The July total — surpassing 1 million TEUs — topped the last monthly record set in May 2021 by 8,000 containers, Seroka added.
The port handled 1,019,837 twenty-foot equivalent units ( or TEUs) in July, 8.5% more than the same month last year. Retailers and manufacturers brought in goods at an elevated pace because of concerns over higher tariffs slated for later this year.
July saw 107 vessel calls at the port, Seroka said, 30% more than the average recorded over the past five years.
The record activity at the 117-year-old port was largely fueled, he said, by importers still “hustling to bring in cargo” ahead of planned tariffs.
“Shippers have been front-loading their cargo for months to get ahead of tariffs and recent activity at America’s top port really tells that story,” Seroka said. “Port terminals in July were jam-packed with ships loaded with cargo, processed without any delay — much to the credit of our dedicated longshore workers, terminal and rail operators, truckers, and supply chain partners.”
As for what is ahead for the second half of the year, peak season may have already arrived, Seroka said.
“It seems likely that goods coming into the United States might have already peaked,” Seroka added. “A lot of inventory is already here.”
New tariffs on more than 90 countries went into effect about a week ago, Seroka said, with the ongoing fluctuations in tariff amounts and the timing resulting in an ongoing exercise within the industry of drawing up simulation models to anticipate what comes next.
“It’s been a roller coaster all year long,” Seroka said, “and the ride is not over yet.”
Seroka’s guest for the monthly virtual news conference was Zachary Rogers, lead author of the Logistics Managers’ Index and assistant professor of supply chain management at Colorado State University.
The large amounts of inventory already in the U.S. has “really put a stress on the warehouse network,” Rogers said. “There are a lot of costs associated with holding on to goods.”
While orders surged early in order to get merchandise before tariffs hit, Rogers said, retailers also don’t want that excess on their books, resulting in warehouses having to hold onto the cargo until it is needed.
As more of that inventory begins to move to the retail sector with holidays approaching, he said, it could impact prices.
Consumers “haven’t seen big price increases yet,” Rogers said, but indicators show “we are going to be seeing that more at the consumer level.”
Normally, peak season in the shipping industry hits in late summer as goods begin to arrive for back-to-school shopping and the fall and winter holidays.
But peak season this year, Rogers said, “is happening in sort of a bifurcated way so there’s a lot of activity upstream in the supply chain but we haven’t seen much downstream.”
That will change — and probably impact prices, he said — as those stored goods, including for the upcoming holidays, begin to move out from where they sit in warehouses and more quickly onto retail shelves.
“It will be interesting to see what happens next,” Rogers said, adding he’d expect a “quieter period” coming up at the port and without a traditional peak season spike usually seen in late summer.
“Everything already is here for the holiday season,” he said.
The uncertainty surrounding tariffs, Rogers said, “has sort of paralyzed decision makers in the supply chain, but we are not running out of stuff.
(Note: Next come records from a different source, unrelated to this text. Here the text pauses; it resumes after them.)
Si 0.515 4.414 20.169
Si 4.903 4.424 20.189
Si 0.513 8.826 20.212
Si 0.51 0.042 20.341
Si 4.908 0.024 20.295
Co 1.411 2.171 20.324
Co 5.785 2.16 20.296
Co 1.398 6.552 20.287
Co 5.795 6.571 20.278
Si 4.91 8.812 20.306
Co 1.401 10.929 20.43
Si 0.521 13.184 20.38
Co 5.796 10.951 20.452
Si 4.901 13.188 20.497
Co -2.973 15.339 20.514
Co 1.39 15.305 20.495
Co 3.604 3.113 21.575
Co 7.963 3.116 21.56
Si 2.716 5.239 21.609
Si 7.095 5.245 21.603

That speaks to a robustness (in the supply chain). We’re not seeing empty shelves.”
Seroka, meanwhile, said he also anticipates a cargo slowdown for the second half the year following the record numbers in July.
The July loaded imports came in at 543,728 TEUs, 8% more than last year and the most imports in a month at the port. Loaded exports landed at 121,507 TEUs, a 6% improvement from 2024. The port also processed 354,602 empty container units, 10% more than last year.
Seven months into 2025, the Port of Los Angeles has handled 5,975,649 TEUs — 5% more than the same period in 2024.
Current and historical cargo data, including fiscal year-end totals, are available at the Port of L.A. website.
The Port of Long Beach also saw its most active July on record. It was its third-busiest month in that port’s 114-year history.